Samson just returned from Italy after tasting potential blends for a white wine, which will be labled "Sogno Due." She suggested that potential customers approach her wine the way she approaches some newfangled sexual position with strangers on the set of one of her movies.

Okay, there has got to be a joke in here somewhere about cork screws, but I won't touch that one. And I know this post had nothing to do with the area's wine, but I thought it could be a lesson for any young woman in the area who is thinking about going into porn. If she succeeds or doesn't succeed in her craft, at least she still has the opportunity to become a vintner. Hey, a girl can dream, can't she?

Sunday, February 26, 2006

Long Shadows

The other day I was going through my wine "stash" and realized how fortunate I am. Fortunate for many reasons, of course. Fortunate, in that I have some "wine angels" that look after me. Wine Angels? Wine angels are benefactors that bring me wine that they think I would enjoy or curious about what my tastebuds think. All wine enthusiasts needs to have a few wine angels like that on their shoulder.

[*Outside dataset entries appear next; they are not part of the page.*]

Calculated properties

r2SCAN gives a neutral Te vacancy (4-fold site) in Sc4SbTe4 [C2/m] (27-atom host supercell, chemical potentials taken from the elemental phases) an E_form of 3.74 eV.

WC gives MgPbSSe [P2/m] a calculated max. energy gap near EF of 0.603 eV and a calculated HOMO-LUMO gap of 0.603 eV.

PET-OMat-S (machine-learned potential) gives MoRh2 [Pnma] (remark: without LO-TO splitting) a highest phonon wavenumber at q = 0 (without LO–TO splitting) of 249 cm⁻¹.

PBEsol predicts that Ti on the Sc site (site 2 of 3) in Sc5PtAu4 [P4/mmm] (on 1 of 20 sublattice sites) has an energy of substitution of 1.05 eV.

PET-OMAD-S (machine-learned potential) gives Ta3Cu2Al3 [P3m1] a C44 of 42.65 GPa, a Poisson's ratio from the Hill-averaged bulk and shear moduli of 0.330, a vL (polycrystal) of 4.436 km s⁻¹, an aggregate shear-wave velocity VS of 2.235 km s⁻¹ and a Debye temperature (elastic) of 294.1 K.

r2SCAN predicts that the Ni2SeTe2(100) surface [P-1] (10.9 Å slab) has a workfunction of 4.96 eV.

r2SCAN gives P substituting for Te in Cu2ZnSnSe3Te [Cm] (1 in 4) an energy of substitution of 0.44 eV.

MVS gives Gd on the Cd site in chalcopyrite CdSnAs2 (on 1 of 8 sublattice sites) (remark: doubtful) a total magnetization of the cell of 7.655 μB and a highest spin magnetic moment among all atomic sites of 6.903 μB.

PBEsol predicts that a neutral Ag vacancy in FePd9Ag2 [P4/mmm] (24-atom cell) has an average outward displacement of the defect's nearest neighbors of -0.042 Å and a maximum displacement of a host atom from its unrelaxed position of 0.071 Å.

PBEsol gives a neutral Ta-on-Pd antisite in Ta2Nb5Pd [I4/mmm] (32-atom cell) a density of electronic states g(E) within roughly 0.4 eV on either side of the Fermi level of 1.053 states/eV per atom.

HSE06 gives the AgIn2Te3I(010) surface [Cm] (4.4 Å slab) a calculated minimum direct band gap of 2.035 eV.

PET-OMat-S (machine-learned potential) gives the W2Mo(001) surface [Cmcm] (11.1 Å slab) a surface formation energy of 3.07 J m⁻².

EAM (force field) predicts that the TaPt2Ni(100) surface [Pmmn] (4.4 Å slab) has a surface formation energy of 2.03 J m⁻².

r2SCAN+rVV10 predicts that a neutral Al vacancy (next to 6 Al, 4 Cu and 4 Ir) in Ru3IrCu2Al6 [P4/mmm] (48 atoms per supercell) has a density of electronic states g(E) within roughly 0.4 eV on either side of the Fermi level of 0.452 states/eV per atom.

r2SCAN predicts that Ba2As3P3 [Cm] has a directionally averaged hole effective mass (harmonic mean) of 0.642 mₑ, a G_Hill of 23.42 GPa, a polycrystalline Young's modulus (Hill) of 59.24 GPa, a mixing enthalpy with respect to C2/m BaP3 and C2/m BaAs3 of 37.30 meV/atom, a Poisson's ratio from the Hill-averaged bulk and shear moduli of 0.265 and a vL (polycrystal) of 3.989 km s⁻¹.

r2SCAN gives NbNi4P2 [P42/mnm] an average volume per atom of 11.6 Å³/atom.

LDA gives LiScI4 [C2/m] (remark: without LO-TO splitting) a highest phonon wavenumber at q = 0 (without LO–TO splitting) of 300 cm⁻¹.

r2SCAN predicts that a neutral S vacancy in Sc2MnS4 [Fd-3m] (28-atom cell, from the pure elements) (remark: not the ground state) has an E_form of 4.95 eV.

HSE06 gives a neutral Al-on-Co antisite in MoCo2Al [Fm-3m] (32-atom cell) a density of electronic states g(E) within roughly 0.4 eV on either side of the Fermi level of 0.326 states/eV per atom, a spin polarization ratio near the Fermi energy of 76.42 %, a total magnetization of the cell of 24.13 μB and a highest spin magnetic moment among all atomic sites of 1.785 μB.

N12 gives Ti3Ga2 [C2/m] a calculated energy band gap of 0.00 eV.

rev-vdW-DF2 gives MnFe2Ni4Ga [Amm2] (remark: doubtful: it includes the strain energy of another functional's geometry) a mixing enthalpy with respect to P-6m2 MnFe6Ga and P-6m2 MnNi6Ga of 47.74 meV/atom.

SCAN+rVV10 gives Sr2ZnNBi [P21/m] (remark: doubtful: it includes the strain energy of another functional's geometry) an E_form of -0.84 eV/atom.

HSE06 gives the CaTlSbCl6(11-20) surface [P312] (10.5 Å slab) an ionization potential (IP) of 7.26 eV.

PBEsol gives the Ti6C5O(010) surface [C2/m] (9.1 Å slab) a surface formation energy of 4.28 J m⁻².

SevenNet-0 (machine-learned potential) predicts that Rh2Co5RuNi4 [Cm] has an aggregate shear-wave velocity VS of 2.599 km s⁻¹ and a Debye temperature (elastic) of 383.6 K.

GAM gives Ti4Ta4W3 [C2/m] (remark: doubtful: it includes the strain energy of another functional's geometry) an E_form of 0.04 eV/atom.

r2SCAN gives Cl substituting for B in La3Rh9B2Sb [P-3m1] (1 in 4) an a of 5.831 Å, a c of 9.264 Å, an average distance from the dopant site to its 6 nearest neighbors of 2.395 Å and an atomic volume change ΔΩ/Ω0 of 3.637 %.

HSE12 gives Ag2CdGeS4 [I-42m] a calculated minimum direct band gap of 2.020 eV. Measurements on Ag2CdGeS4 (orthorhombic, Pna2_1, Pna21) find a band gap of 2.32 eV.

r2SCAN+D4 predicts that BaMg6AgAu3 [Amm2] (remark: doubtful: it includes the strain energy of another functional's geometry) has a mixing enthalpy with respect to P-6m2 BaMg6Ag4 and P-6m2 BaMg6Au4 of -7.097 meV/atom.

OFR2 predicts that Se on the Te site in V3Te2 [I4/mmm] (on 1 of 10 sublattice sites) has a density of electronic states g(E) within roughly 0.4 eV on either side of the Fermi level of 0.717 states/eV per atom.

HSE12s gives a neutral Ag vacancy in Mg2YAg [F-43m] (32 atoms per supercell) a density of electronic states g(E) within roughly 0.4 eV on either side of the Fermi level of 0.509 states/eV per atom.

PBEsol+DMFT gives Ti2Ru6C [Fm-3m] a highest long-lived on-site d-electron moment in the paramagnetic (PM) phase of 0.096 μB, a maximum instantaneous local moment of a d shell of 1.563 μB and an effective mass enhancement of 1.163.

One of my angels is affiliated with the Long Shadows group. I feel truly blessed they share their personal wine from their cellar with me, since Long Shadows wine is not easy to come by. Allen Shoup, a leader in enology and viticulture in the state of Washington and former CEO with the Ste. Michelle group, formed the Long Shadows Winery. His vision for Long Shadows was to "collect" world class winemakers to create premium wines from every sub-appellation of the Columbia Valley under the Long Shadows label. And as I understand, the wines are made in the Walla Walla Valley.

In my stash, I have had two bottles of Poet's Leap Riesling. A 2003 that I shared with friends and a 2004 that I am going to cling onto for a bit. As you know, Riesling is one of the greatest wines of Germany and these particular vintages were crafted by Armin Diel, proprietor of the renowned Schlossgut Diel. The 2003 was heady with tropical fruits and flavor of apricot nectar. Even diesel was spotted in the flavor, which is often typical of aged old world fine Rieslings.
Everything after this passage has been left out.